_What you should do_
Entries follow. Give back exactly the lines starting at the one containing "At the r²SCAN level, an" and ending at the one containing "We ran PBE on the (0", and no other lines.

_Data provided_
Computed values

Calculations on the aqueous half-reaction [Pd(OH)6]²⁻ + 2 H⁺ + 2 e⁻ ⇌ [Pd(OH)4]²⁻ + 2 H2O with LC-ωPBE-D3(BJ)/SMD//B3LYP-D4 with no outer waters (remark: the same calculation in ωB97M-V/SMD missed its lab check; the method's mean absolute error on like measurements is 0.44 V) yield a standard reduction potential vs SHE of 1.47 V.
With PBE0-D3(BJ)/SMD//B3LYP-D4 with no outer waters, we obtain for the reduction [PtCl2(OH)3(H2O)]⁻ + 2 H⁺ + 2 e⁻ → [PtCl2(OH)(H2O)]⁻ + 2 H2O in aqueous solution (remark: the same calculation in ωB97M-V/SMD missed its lab check; the method's mean absolute error on like measurements is 0.38 V) a standard reduction potential vs SHE of 1.13 V.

[r2SCAN+D3] zinc-blende AlAs in F-43m: calculated least direct gap = 2.75 eV [expt.: smallest direct gap 3.0 eV (zincblende)]
[r²SCAN] rock-salt LaS: isotropic shear modulus = 41.3 GPa, isotropic Young's modulus = 107 GPa, isotropic Poisson's ratio = 0.290, elastic constant C11 = 201 GPa, elastic constant C12 = 26.6 GPa, elastic constant C13 = 26.6 GPa
[PBE0] fcc Pt: volume = 15 Å³ per atom [expt.: volume 15.08 Å³/atom (diffraction)]
[optB86b-vdW] lorandite (TlAsS₂): lattice constant a = 6.100 Å, lattice constant b = 11.386 Å, lattice constant c = 12.312 Å, cell angle β = 104.64 degrees
[PET-OMATPES (a learned potential that was trained on r2SCAN), at its own relaxed structure and not DFT's] tetragonal Zn₃P₂: formation energy = -0.3 eV per atom [expt.: formation enthalpy -38 kcal/mol (298 K)]
[r2SCAN+U] braunite Mn₇SiO₁₂: spin moment of Mn = 4.21 μB
[PBE, Reuss's bound, as under hydrostatic pressure] argutite (GeO₂): bulk modulus = 194 GPa [expt.: bulk modulus 265 GPa (rutile, single crystal, isothermal, K' assumed 4, diamond anvil cell XRD)]
[BLYP] CsCl-type CsI in Pm-3m: bulk modulus = 8 GPa [expt.: bulk modulus 12.6 GPa]
[CAM-B3LYP] Na₂ZnGe₂S₆ in Cc, using the r²SCAN-relaxed structure: calculated least direct gap = 6.27 eV [expt.: band gap 3.25 eV]
[vdW-DF-cx] Cd₄As₂Br₃ in Pa3̄: formation energy = -0.5 eV per atom
[r2SCAN with independent particles and r2SCAN's gap] chalcopyrite ZnSiP2 in I-42d, on the r2SCAN structure: electronic permittivity = 9.77 [expt.: electronic permittivity 9.68 (along c, 300 K, infrared reflectivity)]
[r2SCAN+rVV10] MnNb2O6 in Pbcn: spin moment of Mn = 4.09 μB
[revTPSS] α-BeH2 in Ibam: bulk modulus = 23 GPa
[HSE] Heusler Fe₂VSn: formation energy = 0.1 eV per atom
[BEEF-vdW] cotunnite (PbCl₂): formation energy = -1.3 eV per atom [expt.: formation enthalpy -359 kJ/mol, or -1.24 eV/atom (orthorhombic)]
[HSE06 with spin-orbit coupling] Zn2GeO4 in R-3, on the r2SCAN structure: calculated band gap = 4.1 eV [expt.: band gap 4.68 eV]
DFT results

Within CHGNet 0.3.0 (machine-learned potential), thortveitite-type Cu₂As₂O₇ is found to have a mean atomic volume of 13.3 A^3/atom. In experiments on Cu2As2O7 (C2/c), the volume is 12.40 Å³/atom (293 K, diffraction).
Ca₂ZrSnO₆ (#225) was studied in rSCAN, where its mean atomic volume equals 13.4 A^3/atom.
SrTl (#221) (under biaxial strain of +2.4% in the (001) plane) was studied in MACE-MPA-0 (machine-learned potential), where its mean atomic volume equals 36.1 A^3/atom. When unstrained SrTl (Pm-3m) is measured, the volume is 32.92 Å³/atom (diffraction).
Within optB88-vdW, HfMoN₂ (#187) is found to have a mean atomic volume of 10.9 A^3/atom.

* RuGe in R-3m: AM05 formation energy per atom 0.15 eV atom⁻¹
* CaAg5 in F-43m: HSE06 formation energy per atom -0.15 eV atom⁻¹
* PtNi3Al4 in Im-3m: r2SCAN formation energy per atom -0.74 eV atom⁻¹
* Ni3Ag in Pm-3m: PBEsol formation energy per atom 0.22 eV atom⁻¹
* Ca3Fe2O5 in Immm: rVV10 (remark: doubtful: it includes the strain energy of another functional's geometry) formation energy per atom -2.42 eV atom⁻¹
* Mo2O3 in R-3c: HSE06 formation energy per atom -1.67 eV atom⁻¹
* Ge2BiInSe5 in Cm: PET-OMat-S (machine-learned potential) formation energy per atom -0.30 eV atom⁻¹
* Ba5Te3SSe in Cm: HSE06 formation energy per atom -2.13 eV atom⁻¹
* Pb2GeSiO8 in C2/m: SCAN+rVV10 (remark: doubtful: it includes the strain energy of another functional's geometry) formation energy per atom -1.56 eV atom⁻¹
* Ca2Ge2TeSe3 in Pm: PET-MAD-S 1.6 (machine-learned potential) formation energy per atom -1.11 eV atom⁻¹
* SrPdCd4 in F-43m: WC formation energy per atom -0.28 eV atom⁻¹
* SrCa3S4 in P4/mmm: LDA formation energy per atom -2.32 eV atom⁻¹
* Nb4C2SiSn in P-6m2: r2SCAN formation energy per atom -0.57 eV atom⁻¹
* ZrRh2Ni in P4/mmm: r²SCAN+rVV10 formation energy per atom -0.64 eV atom⁻¹
* ScTaO4 in I-4m2: HSE06 formation energy per atom -3.34 eV atom⁻¹
* Hg5Sn3Se8 in R-3m: r²SCAN+rVV10 (remark: doubtful: it includes the strain energy of another functional's geometry) formation energy per atom -0.28 eV atom⁻¹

{"formula": "H in W with 20000 ppm of Ta impurities at 500 °C", "xc": "GGA-PBE", "migration barrier [eV]": 0.159, "binding energy of the trap [eV]": 0.111}
{"formula": "H in Al with 2000 ppm Y at 150 °C", "xc": "VASP (PBEsol)", "migration barrier [eV]": 0.170, "binding energy of the trap [eV]": 0.285, "decimal logarithm of the apparent diffusion coefficient in square metres per second": -10.07, "log10 of the apparent Sieverts constant in mol m⁻³ Pa^(−1/2)": -6.30}
{"formula": "H in Rh with 8 ppm Ir at 135 °C and +1.2 GPa", "xc": "GGA-PBE", "remark": "positive pressure is hydrostatic tension", "migration barrier [eV]": 0.471, "binding energy of the trap [eV]": -0.0124}
{"formula": "hydrogen in palladium with a vacancy concentration of 1000 ppm at 25 °C", "xc": "Our DFT code (LDA)", "migration barrier [eV]": 0.323, "binding energy of the trap [eV]": 0.201, "log10 of the apparent Sieverts constant in mol m⁻³ Pa^(−1/2)": 8.34, "common logarithm of the permeability in mol/(m s √Pa)": -4.899}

| compound | symmetry | system | method | calculated smallest valence-to-conduction band gap at the same k-point [eV] |
|---|---|---|---|---|
| W2Se3Te | No. 31 | - | PBEsol | 0.852 |
| zinc-blende SiGe | - | - | PBEsol | 1.622 |
| RbLaF4 | No. 166 | +1.6% biaxial strain parallel to (0001), zero out-of-plane strain | r2SCAN | 7.432 |
| TiPtSi | No. 216 | - | rSCAN | 2.054 |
solid Rh(C8H12)(C7H7O) (C8H12 has SMILES CC1=C(C)C(C)=C1C, C7H7O has SMILES CC([O-])=C1C=CC=C1), molecular crystal, space group P-1, 2 formula units per primitive cell, hypothetical packing copied from the Co analogue by rev-vdW-DF2 → average rhodium–carbon bond length 2.183 Å, intermolecular d$_{min}$(C···H) 2.63 Å, intermolecular d$_{min}$(O···H) 2.41 Å, minimum intermolecular H–H distance 2.30 Å, intermolecular d$_{min}$(Rh···O) 4.31 Å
Calculated properties

At the HSE06 on r²SCAN geometries level, an O atom (bonded to 2 In and 1 Ga; 3.73 Å from the defect) at an O vacancy (charge 0; the missing O was bonded to 2 In and 1 Ga; nearest metals Ga at 1.6 Å, In at 1.9 Å, In at 2.6 Å, Zn at 2.7 Å and Zn at 2.9 Å) in non-crystalline In–Ga–Zn oxide with [In]:[Ga]:[Zn] = 2:1:1 (remark: such values missed their lab check; a learned potential made the glass) shows a quadrupole coupling C_Q of ¹⁷O of 6.27 MHz.
According to r²SCAN, an O atom (bonded to 4 In; to 3 In without the defect; 3.73 Å from the defect) at an O vacancy holding one H (charge +1; as H on metal; the missing O was bonded to 3 In; nearest metals In at 1.9 Å, In at 2.2 Å, In at 2.8 Å, In at 3.3 Å and In at 3.6 Å) in amorphous In-Ga-Zn oxide (In:Ga:Zn = 10:1:1) (remark: such values missed their lab check; a learned potential made the glass) has a quadrupole coupling C_Q of ¹⁷O of -2.63 MHz and a field-gradient asymmetry η of 0.50.
At the r²SCAN with semicore states level, an O atom (bonded to 3 Ga at 1.92 to 1.94 Å) in amorphous Ga<sub>2</sub>O<sub>3</sub> (pristine, quenched model 1) (remark: such values missed their lab check; a learned potential made the glass) shows a quadrupole coupling C_Q of ¹⁷O of 5.89 MHz.
According to LAK on r²SCAN geometries, an O atom (bonded to 2 Ga and 1 Zn; 3.93 Å from the defect) at interstitial H (charge -1; as H on metal; nearest metals Ga at 1.7 Å, Ga at 2.0 Å, Ga at 2.2 Å, Ga at 2.7 Å and Ga at 2.9 Å) in amorphous GaZnO_x (Ga/Zn = 5/1) (remark: such values missed their lab check; a learned potential made the glass; usually not the lowest form at this charge) has a quadrupole coupling C_Q of ¹⁷O of 4.48 MHz.
According to HSE06 on r²SCAN geometries, an O atom (bonded to 2 In and 2 Zn at 1.92 to 2.30 Å) in low-density non-crystalline InGaZnO<sub>4</sub> (mass density 5.53 g/cm³) (pristine, quenched model 8) (remark: such values missed their lab check; a learned potential made the glass) has a quadrupole coupling C_Q of ¹⁷O of 2.41 MHz.
According to r²SCAN, an O atom (bonded to 2 In, 1 Ga and 1 Zn; 3.95 Å from the defect) at interstitial H (charge -1; as a hydroxyl; nearest metals Zn at 2.5 Å, Ga at 2.5 Å, In at 2.8 Å, Zn at 2.8 Å and In at 3.0 Å) in non-crystalline In–Ga–Zn oxide with [In]:[Ga]:[Zn] = 2:2:1 (remark: such values missed their lab check; a learned potential made the glass; metals trap two of the electrons, and in HSE06 such forms are almost never as stable as charge +1) has a quadrupole coupling C_Q of ¹⁷O of -2.76 MHz and a field-gradient asymmetry η of 0.61.
At the HSE06 on r²SCAN geometries level, an O atom (bonded to 4 In at 2.11 to 2.21 Å) (the lower in coupling of 2 such) in amorphous In<sub>2</sub>O<sub>3</sub> (pristine, quenched model 2) (remark: such values missed their lab check; a learned potential made the glass; the sign means little, as η is near 1) shows a quadrupole coupling C_Q of ¹⁷O of 1.32 MHz.
At the r²SCAN level, an O atom (bonded to 2 In, 1 Ga and 1 Zn; 2.94 Å from the defect) at an O vacancy (charge 0; the missing O was bonded to 2 In, 1 Ga and 1 Zn; nearest metals Ga at 1.3 Å, In at 2.0 Å, In at 2.4 Å, Zn at 2.5 Å and In at 3.5 Å) in non-crystalline In–Ga–Zn oxide with [In]:[Ga]:[Zn] = 4:1:1 (remark: such values missed their lab check; a learned potential made the glass) shows a quadrupole coupling C_Q of ¹⁷O of 1.58 MHz and a field-gradient asymmetry η of 0.18.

When the (1 0 0) face of α-cristobalite SiO₂ (P4₃2₁2, tetragonal) (d_slab = 7.6 Å) is calculated with PBE (remark: doubtful: it includes the strain energy of another functional's geometry), the specific surface energy is 0.6 J m-2. Measurements on SiO2 (phase not stated) find a mean surface energy of 0.307 J/m² (silica).
When the (1 0 1) face of TlSe-type InTlTe₂ (d_slab = 10.7 Å) is calculated with PW91 (remark: doubtful: it includes the strain energy of another functional's geometry), the specific surface energy is 0.4 J m-2.
We ran PBE on the (1 0 0) face of rutile VO₂ (d_slab = 9.2 Å) and found that its specific surface energy is 0.5 J m-2.
We ran PBE+U on the (1 0 0) face of TiO₂-B (d_slab = 5.8 Å) (remark: doubtful: it includes the strain energy of another functional's geometry) and found that its specific surface energy is 1.3 J m-2. As measured, TiO2 (rutile, P42/mnm) has a mean surface energy of 2.2 J/m² (calorimetry).
When the (1 1 0) face of Zr₃Si (P4₂/n, tetragonal) (d_slab = 7.7 Å) is calculated with r2SCAN, the specific surface energy is 1.8 J m-2.
We ran PBE+D3(BJ) on the (110) surface of Cu (Fm-3m) (8.8 Å film) (remark: doubtful: it includes the strain energy of another functional's geometry) and found that its specific surface energy is 2.5 J m-2. Measurements on Cu (Fm-3m) find a mean surface energy of 1.65 J/m².
We ran PBE on the (0 0 1) face of simple cubic Ge (d_slab = 16.3 Å) and found that its specific surface energy is 0.4 J m-2. Experiment gives Ge (Fd-3m) a surface energy of 1.06 J/m² ({111} implied).
We ran PBE on the (1 1 0) face of GaSb-I (d_slab = 6.5 Å) (remark: doubtful: it includes the strain energy of another functional's geometry) and found that its specific surface energy is 0.5 J m-2.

_Expected answer_
At the r²SCAN level, an O atom (bonded to 2 In, 1 Ga and 1 Zn; 2.94 Å from the defect) at an O vacancy (charge 0; the missing O was bonded to 2 In, 1 Ga and 1 Zn; nearest metals Ga at 1.3 Å, In at 2.0 Å, In at 2.4 Å, Zn at 2.5 Å and In at 3.5 Å) in non-crystalline In–Ga–Zn oxide with [In]:[Ga]:[Zn] = 4:1:1 (remark: such values missed their lab check; a learned potential made the glass) shows a quadrupole coupling C_Q of ¹⁷O of 1.58 MHz and a field-gradient asymmetry η of 0.18.

When the (1 0 0) face of α-cristobalite SiO₂ (P4₃2₁2, tetragonal) (d_slab = 7.6 Å) is calculated with PBE (remark: doubtful: it includes the strain energy of another functional's geometry), the specific surface energy is 0.6 J m-2. Measurements on SiO2 (phase not stated) find a mean surface energy of 0.307 J/m² (silica).
When the (1 0 1) face of TlSe-type InTlTe₂ (d_slab = 10.7 Å) is calculated with PW91 (remark: doubtful: it includes the strain energy of another functional's geometry), the specific surface energy is 0.4 J m-2.
We ran PBE on the (1 0 0) face of rutile VO₂ (d_slab = 9.2 Å) and found that its specific surface energy is 0.5 J m-2.
We ran PBE+U on the (1 0 0) face of TiO₂-B (d_slab = 5.8 Å) (remark: doubtful: it includes the strain energy of another functional's geometry) and found that its specific surface energy is 1.3 J m-2. As measured, TiO2 (rutile, P42/mnm) has a mean surface energy of 2.2 J/m² (calorimetry).
When the (1 1 0) face of Zr₃Si (P4₂/n, tetragonal) (d_slab = 7.7 Å) is calculated with r2SCAN, the specific surface energy is 1.8 J m-2.
We ran PBE+D3(BJ) on the (110) surface of Cu (Fm-3m) (8.8 Å film) (remark: doubtful: it includes the strain energy of another functional's geometry) and found that its specific surface energy is 2.5 J m-2. Measurements on Cu (Fm-3m) find a mean surface energy of 1.65 J/m².
We ran PBE on the (0 0 1) face of simple cubic Ge (d_slab = 16.3 Å) and found that its specific surface energy is 0.4 J m-2. Experiment gives Ge (Fd-3m) a surface energy of 1.06 J/m² ({111} implied).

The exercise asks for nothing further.